- [WHAT IS EXPECTED]:
For each line below, write it out exactly as it appears.
___ INPUT DATA
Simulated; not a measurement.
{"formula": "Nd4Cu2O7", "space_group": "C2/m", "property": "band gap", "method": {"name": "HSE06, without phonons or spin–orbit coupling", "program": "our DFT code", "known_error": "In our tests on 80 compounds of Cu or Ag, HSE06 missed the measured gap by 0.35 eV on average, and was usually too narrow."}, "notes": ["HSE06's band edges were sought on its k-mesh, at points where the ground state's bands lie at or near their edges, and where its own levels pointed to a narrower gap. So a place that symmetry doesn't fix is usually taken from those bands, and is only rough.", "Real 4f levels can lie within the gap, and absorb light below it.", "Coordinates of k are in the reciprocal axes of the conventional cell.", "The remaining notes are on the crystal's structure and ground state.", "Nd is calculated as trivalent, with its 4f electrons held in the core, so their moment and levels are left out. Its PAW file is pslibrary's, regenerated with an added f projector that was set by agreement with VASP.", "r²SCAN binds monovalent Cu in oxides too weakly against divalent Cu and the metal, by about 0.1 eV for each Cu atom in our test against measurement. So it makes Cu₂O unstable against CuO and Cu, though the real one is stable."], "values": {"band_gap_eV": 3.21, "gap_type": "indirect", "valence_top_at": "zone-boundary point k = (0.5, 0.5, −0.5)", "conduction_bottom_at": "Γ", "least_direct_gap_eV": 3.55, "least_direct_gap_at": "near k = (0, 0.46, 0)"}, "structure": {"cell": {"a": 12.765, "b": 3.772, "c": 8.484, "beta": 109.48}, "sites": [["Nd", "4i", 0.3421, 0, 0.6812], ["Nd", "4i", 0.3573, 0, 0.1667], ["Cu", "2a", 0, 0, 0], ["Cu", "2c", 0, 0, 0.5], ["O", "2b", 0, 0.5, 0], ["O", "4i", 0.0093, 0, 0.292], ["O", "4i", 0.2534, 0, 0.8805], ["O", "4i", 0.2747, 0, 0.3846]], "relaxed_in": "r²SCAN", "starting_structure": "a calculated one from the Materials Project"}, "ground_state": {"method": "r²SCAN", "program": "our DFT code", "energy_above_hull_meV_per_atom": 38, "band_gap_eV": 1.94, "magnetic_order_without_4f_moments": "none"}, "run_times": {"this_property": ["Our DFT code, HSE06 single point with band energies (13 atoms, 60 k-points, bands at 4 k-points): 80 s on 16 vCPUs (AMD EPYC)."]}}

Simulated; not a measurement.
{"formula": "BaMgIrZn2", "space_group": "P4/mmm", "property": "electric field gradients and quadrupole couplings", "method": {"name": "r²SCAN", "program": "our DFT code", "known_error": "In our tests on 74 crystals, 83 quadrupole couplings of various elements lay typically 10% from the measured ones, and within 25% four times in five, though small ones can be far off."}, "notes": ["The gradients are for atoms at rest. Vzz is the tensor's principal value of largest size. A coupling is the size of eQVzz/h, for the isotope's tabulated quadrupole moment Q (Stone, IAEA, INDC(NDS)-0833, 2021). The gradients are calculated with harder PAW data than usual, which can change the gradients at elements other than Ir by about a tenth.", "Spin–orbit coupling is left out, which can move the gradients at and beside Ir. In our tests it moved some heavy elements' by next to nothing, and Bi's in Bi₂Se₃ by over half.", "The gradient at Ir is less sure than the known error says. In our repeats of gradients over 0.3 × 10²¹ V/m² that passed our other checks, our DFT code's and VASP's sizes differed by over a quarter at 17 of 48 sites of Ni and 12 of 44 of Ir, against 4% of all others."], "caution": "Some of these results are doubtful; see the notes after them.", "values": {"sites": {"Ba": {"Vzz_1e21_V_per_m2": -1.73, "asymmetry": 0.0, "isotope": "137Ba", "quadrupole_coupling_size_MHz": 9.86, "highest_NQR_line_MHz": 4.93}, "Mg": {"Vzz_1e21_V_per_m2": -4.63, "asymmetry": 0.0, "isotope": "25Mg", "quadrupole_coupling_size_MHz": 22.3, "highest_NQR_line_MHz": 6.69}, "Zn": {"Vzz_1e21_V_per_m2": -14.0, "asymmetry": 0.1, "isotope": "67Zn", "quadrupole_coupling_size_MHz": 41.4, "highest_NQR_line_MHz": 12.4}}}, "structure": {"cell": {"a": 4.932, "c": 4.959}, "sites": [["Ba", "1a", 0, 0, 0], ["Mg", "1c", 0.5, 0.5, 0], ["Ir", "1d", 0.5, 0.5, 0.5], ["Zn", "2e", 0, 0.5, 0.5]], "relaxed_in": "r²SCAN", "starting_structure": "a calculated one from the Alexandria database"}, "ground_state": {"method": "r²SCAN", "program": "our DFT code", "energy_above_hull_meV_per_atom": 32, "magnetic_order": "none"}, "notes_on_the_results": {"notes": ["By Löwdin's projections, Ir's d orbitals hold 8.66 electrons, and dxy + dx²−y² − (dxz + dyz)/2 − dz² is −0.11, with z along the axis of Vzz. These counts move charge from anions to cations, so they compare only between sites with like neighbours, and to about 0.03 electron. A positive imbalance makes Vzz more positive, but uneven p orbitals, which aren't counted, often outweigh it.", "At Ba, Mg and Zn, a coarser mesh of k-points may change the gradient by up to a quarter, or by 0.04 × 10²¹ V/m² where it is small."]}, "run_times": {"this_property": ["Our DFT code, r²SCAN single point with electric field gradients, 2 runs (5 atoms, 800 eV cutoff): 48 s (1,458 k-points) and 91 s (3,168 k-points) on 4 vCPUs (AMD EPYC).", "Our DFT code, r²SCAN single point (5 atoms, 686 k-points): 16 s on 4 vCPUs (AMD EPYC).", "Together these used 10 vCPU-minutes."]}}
______
- [EXERCISE OUTPUT]:
Simulated; not a measurement.
{"formula": "Nd4Cu2O7", "space_group": "C2/m", "property": "band gap", "method": {"name": "HSE06, without phonons or spin–orbit coupling", "program": "our DFT code", "known_error": "In our tests on 80 compounds of Cu or Ag, HSE06 missed the measured gap by 0.35 eV on average, and was usually too narrow."}, "notes": ["HSE06's band edges were sought on its k-mesh, at points where the ground state's bands lie at or near their edges, and where its own levels pointed to a narrower gap. So a place that symmetry doesn't fix is usually taken from those bands, and is only rough.", "Real 4f levels can lie within the gap, and absorb light below it.", "Coordinates of k are in the reciprocal axes of the conventional cell.", "The remaining notes are on the crystal's structure and ground state.", "Nd is calculated as trivalent, with its 4f electrons held in the core, so their moment and levels are left out. Its PAW file is pslibrary's, regenerated with an added f projector that was set by agreement with VASP.", "r²SCAN binds monovalent Cu in oxides too weakly against divalent Cu and the metal, by about 0.1 eV for each Cu atom in our test against measurement. So it makes Cu₂O unstable against CuO and Cu, though the real one is stable."], "values": {"band_gap_eV": 3.21, "gap_type": "indirect", "valence_top_at": "zone-boundary point k = (0.5, 0.5, −0.5)", "conduction_bottom_at": "Γ", "least_direct_gap_eV": 3.55, "least_direct_gap_at": "near k = (0, 0.46, 0)"}, "structure": {"cell": {"a": 12.765, "b": 3.772, "c": 8.484, "beta": 109.48}, "sites": [["Nd", "4i", 0.3421, 0, 0.6812], ["Nd", "4i", 0.3573, 0, 0.1667], ["Cu", "2a", 0, 0, 0], ["Cu", "2c", 0, 0, 0.5], ["O", "2b", 0, 0.5, 0], ["O", "4i", 0.0093, 0, 0.292], ["O", "4i", 0.2534, 0, 0.8805], ["O", "4i", 0.2747, 0, 0.3846]], "relaxed_in": "r²SCAN", "starting_structure": "a calculated one from the Materials Project"}, "ground_state": {"method": "r²SCAN", "program": "our DFT code", "energy_above_hull_meV_per_atom": 38, "band_gap_eV": 1.94, "magnetic_order_without_4f_moments": "none"}, "run_times": {"this_property": ["Our DFT code, HSE06 single point with band energies (13 atoms, 60 k-points, bands at 4 k-points): 80 s on 16 vCPUs (AMD EPYC)."]}}

Simulated; not a measurement.
{"formula": "BaMgIrZn2", "space_group": "P4/mmm", "property": "electric field gradients and quadrupole couplings", "method": {"name": "r²SCAN", "program": "our DFT code", "known_error": "In our tests on 74 crystals, 83 quadrupole couplings of various elements lay typically 10% from the measured ones, and within 25% four times in five, though small ones can be far off."}, "notes": ["The gradients are for atoms at rest. Vzz is the tensor's principal value of largest size. A coupling is the size of eQVzz/h, for the isotope's tabulated quadrupole moment Q (Stone, IAEA, INDC(NDS)-0833, 2021). The gradients are calculated with harder PAW data than usual, which can change the gradients at elements other than Ir by about a tenth.", "Spin–orbit coupling is left out, which can move the gradients at and beside Ir. In our tests it moved some heavy elements' by next to nothing, and Bi's in Bi₂Se₃ by over half.", "The gradient at Ir is less sure than the known error says. In our repeats of gradients over 0.3 × 10²¹ V/m² that passed our other checks, our DFT code's and VASP's sizes differed by over a quarter at 17 of 48 sites of Ni and 12 of 44 of Ir, against 4% of all others."], "caution": "Some of these results are doubtful; see the notes after them.", "values": {"sites": {"Ba": {"Vzz_1e21_V_per_m2": -1.73, "asymmetry": 0.0, "isotope": "137Ba", "quadrupole_coupling_size_MHz": 9.86, "highest_NQR_line_MHz": 4.93}, "Mg": {"Vzz_1e21_V_per_m2": -4.63, "asymmetry": 0.0, "isotope": "25Mg", "quadrupole_coupling_size_MHz": 22.3, "highest_NQR_line_MHz": 6.69}, "Zn": {"Vzz_1e21_V_per_m2": -14.0, "asymmetry": 0.1, "isotope": "67Zn", "quadrupole_coupling_size_MHz": 41.4, "highest_NQR_line_MHz": 12.4}}}, "structure": {"cell": {"a": 4.932, "c": 4.959}, "sites": [["Ba", "1a", 0, 0, 0], ["Mg", "1c", 0.5, 0.5, 0], ["Ir", "1d", 0.5, 0.5, 0.5], ["Zn", "2e", 0, 0.5, 0.5]], "relaxed_in": "r²SCAN", "starting_structure": "a calculated one from the Alexandria database"}, "ground_state": {"method": "r²SCAN", "program": "our DFT code", "energy_above_hull_meV_per_atom": 32, "magnetic_order": "none"}, "notes_on_the_results": {"notes": ["By Löwdin's projections, Ir's d orbitals hold 8.66 electrons, and dxy + dx²−y² − (dxz + dyz)/2 − dz² is −0.11, with z along the axis of Vzz. These counts move charge from anions to cations, so they compare only between sites with like neighbours, and to about 0.03 electron. A positive imbalance makes Vzz more positive, but uneven p orbitals, which aren't counted, often outweigh it.", "At Ba, Mg and Zn, a coarser mesh of k-points may change the gradient by up to a quarter, or by 0.04 × 10²¹ V/m² where it is small."]}, "run_times": {"this_property": ["Our DFT code, r²SCAN single point with electric field gradients, 2 runs (5 atoms, 800 eV cutoff): 48 s (1,458 k-points) and 91 s (3,168 k-points) on 4 vCPUs (AMD EPYC).", "Our DFT code, r²SCAN single point (5 atoms, 686 k-points): 16 s on 4 vCPUs (AMD EPYC).", "Together these used 10 vCPU-minutes."]}}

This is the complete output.